Beginning in December 2011, tens of thousands have protested following every Jumuah, nationwide. The heart of campaign has been the Awalia Mosque and the Islamic school in Addis Ababa.To negotiate with the government an Arbitration committee of 17 religious leaders was formed.
Among their demands were the ending government imposition of al-Ahbash on Ethiopian Muslims and re-opening of schools and mosques. By July 2012, the negotiations had failed and the protests increased in both size and frequency
Al-Ahbash, unknown sect of Islam
The Al-Ahbash is also known as the Association of Islamic Charitable Projects in Lebanon which was founded by Abdullah ibn Muhammad al Hirari, nicknamed ’al Habashi’, after his Ethiopian roots.
According to Yuunus Hajji Mul’ataa the sect was founded in 1930 in Lebanon as a charitable society. It was headed, after 1983, by Abdullah al Harari (1920-2008), a Sufi leader of Ethiopian origin. Al-Habashi, who moved from Ethiopia to Syria, taking his miguidance with him, and he moved about in that region until he settled in Lebanon, where he started to call people to his way.
His number of followers increased and his ideas – which are a mixture of the ideas of a group which misinterpreted the attributes of Allaah, the a philosophical group many of whose ideas differ from those of Ahl al-Sunnah, grave-worshippers and Sufis – began to spread.
He fanatically supported his ideas by engaging in debates and printing books and leaflets which propagate them.
Eminent Muslim scholar, Dr. `Ali Jum`ah, Professor of the Principles of Islamic Jurisprudence at Al-Azhar University gave this ruling about this sect,
“This sect follows `Abdullah Al-Harary Al-Habashi, and it has surface and deep levels. At the surface, this sect seems to adhere to the Shafi`i School of Jurisprudence. However, at the deep level, their main intention is to corrupt the Muslim creed and incite sedition amongst the Muslims.
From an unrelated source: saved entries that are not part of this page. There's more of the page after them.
First-principles data

Crystal & Space group & Case & Theory & Result & measured \\
\hline
CaCd$_2$As$_2$ & P-3m1 & temperature: 300 & Boltzmann equation in r²SCAN+rVV10 & mean lattice thermal conductivity in r2SCAN with dispersion forces at 300 K 2.76 W/(m K) & - \\
CaCd$_2$Sb$_2$ & P-3m1 & temperature: 300 & Boltzmann equation in r²SCAN+rVV10 & mean lattice thermal conductivity in r2SCAN with dispersion forces at 300 K 2.19 W/(m K) & thermal conductivity 1.06 W/(m K) (295 K, less the electrons' part, measured total less a negligible Wiedemann-Franz part) \\
NaLaSe$_2$ & R-3m & temperature: 300 & Boltzmann equation in r²SCAN+rVV10 & mean lattice thermal conductivity in r2SCAN with dispersion forces at 300 K 3.40 W/(m K); lattice thermal conductivity in its worst direction at 300 K by the Boltzmann equation in r2SCAN 1.62 W/(m K); ratio of the best direction's lattice thermal conductivity to the worst's at 300 K by the Boltzmann equation in r2SCAN 2.66; mean width of the phonons, as a share of their frequency, at 300 K by the Boltzmann equation in r2SCAN 2.0 %; share of the lattice thermal conductivity that is tunnelling between modes at 300 K by the Boltzmann equation in r2SCAN 3 % & - \\
magnesium polonide & F-43m & temperature: 300 & Boltzmann equation in r²SCAN+rVV10 & mean lattice thermal conductivity in r2SCAN with dispersion forces at 300 K 8.35 W/(m K) & - \\
PbPo & Fm-3m & temperature: 300 & Boltzmann equation in r²SCAN+rVV10 & mean lattice thermal conductivity in r2SCAN with dispersion forces at 300 K 1.77 W/(m K); lattice thermal conductivity in its worst direction at 300 K by the Boltzmann equation in r2SCAN 1.77 W/(m K); ratio of the best direction's lattice thermal conductivity to the worst's at 300 K by the Boltzmann equation in r2SCAN 1.00; mean width of the phonons, as a share of their frequency, at 300 K by the Boltzmann equation in r2SCAN 6.5 %; share of the lattice thermal conductivity that is tunnelling between modes at 300 K by the Boltzmann equation in r2SCAN 6 % & - \\
B2 potassium chloride & - & - & Boltzmann equation in r²SCAN+rVV10 & mean lattice thermal conductivity in r2SCAN with dispersion forces at 300 K 2.59 W/(m K) & KCl (sylvite, Fm-3m): thermal conductivity 6.53 W/(m K) (single crystal) \\
sodium iodide & P6$_3$/mmc & temperature: 300 & Boltzmann equation in r²SCAN+rVV10 & mean lattice thermal conductivity in r2SCAN with dispersion forces at 300 K 1.26 W/(m K) & NaI (NaCl structure, Fm-3m): thermal conductivity 1.33 W/(m K) (298 K) \\
Cs$_2$Ni$_3$S$_4$ & P6$_3$/mmc & - & Boltzmann equation in r²SCAN+rVV10 & mean lattice thermal conductivity in r2SCAN with dispersion forces at 300 K 3.16 W/(m K); lattice thermal conductivity in its worst direction at 300 K by the Boltzmann equation in r2SCAN 0.75 W/(m K); share of the lattice thermal conductivity that is tunnelling between modes at 300 K by the Boltzmann equation in r2SCAN 3 %; mean width of the phonons, as a share of their frequency, at 300 K by the Boltzmann equation in r2SCAN 1.2 %; ratio of the best direction's lattice thermal conductivity to the worst's at 300 K by the Boltzmann equation in r2SCAN 5.79 & - \\
barium bromide & P4/n & temperature: 300 & Boltzmann equation in r²SCAN+rVV10 & mean lattice thermal conductivity in r2SCAN with dispersion forces at 300 K 0.67 W/(m K); lattice thermal conductivity in its worst direction at 300 K by the Boltzmann equation in r2SCAN 0.54 W/(m K); ratio of the best direction's lattice thermal conductivity to the worst's at 300 K by the Boltzmann equation in r2SCAN 1.35; mean width of the phonons, as a share of their frequency, at 300 K by the Boltzmann equation in r2SCAN 3.5 %; share of the lattice thermal conductivity that is tunnelling between modes at 300 K by the Boltzmann equation in r2SCAN 34 % & - \\
K2Te & Fm-3m & - & Boltzmann equation in r²SCAN+rVV10 & mean lattice thermal conductivity in r2SCAN with dispersion forces at 300 K 2.88 W/(m K) & - \\
SrCa$_2$I$_6$ & C2/m & temperature: 300 & Boltzmann equation in r²SCAN+rVV10 & mean lattice thermal conductivity in r2SCAN with dispersion forces at 300 K 0.54 W/(m K); lattice thermal conductivity in its worst direction at 300 K by the Boltzmann equation in r2SCAN 0.40 W/(m K); ratio of the best direction's lattice thermal conductivity to the worst's at 300 K by the Boltzmann equation in r2SCAN 1.63; mean width of the phonons, as a share of their frequency, at 300 K by the Boltzmann equation in r2SCAN 4.0 %; share of the lattice thermal conductivity that is tunnelling between modes at 300 K by the Boltzmann equation in r2SCAN 19 % & - \\
orthorhombic calcium bromide & - & temperature: 300 & Boltzmann equation in r²SCAN+rVV10 & mean lattice thermal conductivity in r2SCAN with dispersion forces at 300 K 1.57 W/(m K); lattice thermal conductivity in its worst direction at 300 K by the Boltzmann equation in r2SCAN 1.38 W/(m K); ratio of the best direction's lattice thermal conductivity to the worst's at 300 K by the Boltzmann equation in r2SCAN 1.25; mean width of the phonons, as a share of their frequency, at 300 K by the Boltzmann equation in r2SCAN 3.1 %; share of the lattice thermal conductivity that is tunnelling between modes at 300 K by the Boltzmann equation in r2SCAN 7 % & - \\
Ba$_3$TeO$_4$Br$_2$ & Amm2 & - & Boltzmann equation in r²SCAN+rVV10 & mean lattice thermal conductivity in r2SCAN with dispersion forces at 300 K 2.32 W/(m K); lattice thermal conductivity in its worst direction at 300 K by the Boltzmann equation in r2SCAN 0.81 W/(m K); share of the lattice thermal conductivity that is tunnelling between modes at 300 K by the Boltzmann equation in r2SCAN 5 %; mean width of the phonons, as a share of their frequency, at 300 K by the Boltzmann equation in r2SCAN 2.0 %; ratio of the best direction's lattice thermal conductivity to the worst's at 300 K by the Boltzmann equation in r2SCAN 3.86 & - \\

Moreover, they are paid agents to the enemies of Islam.
Crackdown on Muslims condemned
In 2012, the U.S. Commission on International Religious Freedom (USCIRF) released a statement that it is “deeply concerned about the increasing deterioration of religious freedoms for Muslims in Ethiopia.”
UCSRIF makes policy recommendations to the President, the Secretary of State and Congress of the United States.
“The U.S. government should raise with the new leadership in Addis Ababa the importance of abiding by Ethiopia’s own constitution and international standards on freedom of religion of belief. USCIRF has found that repressing religious communities in the name of countering extremism leads to more extremism, greater instability, and possibly violence,” said USCIRF Chair Dr. Katrina Lantos Swett.
Writing on AfricanArguements.org, Horn of Africa Specialist at the LBJ School of Public Affairs Alemayehu Fentaw said there is little evidence to support the Ethiopian Government’s claim that its own Muslim community poses a legitimate threat to national and regional security.
“The current Ethiopian Government seeks to keep Western support and aid flowing into the country through characterizing the Muslim community as linked to Islamic radicals and thus a threat to national security,” he said.
He said interference the Ethiopian government is undertaking within religious institutions is unacceptable. He noted that any sponsorship by the government of a religious sect over others or any attempt of privileging one religion over another is illegitimate.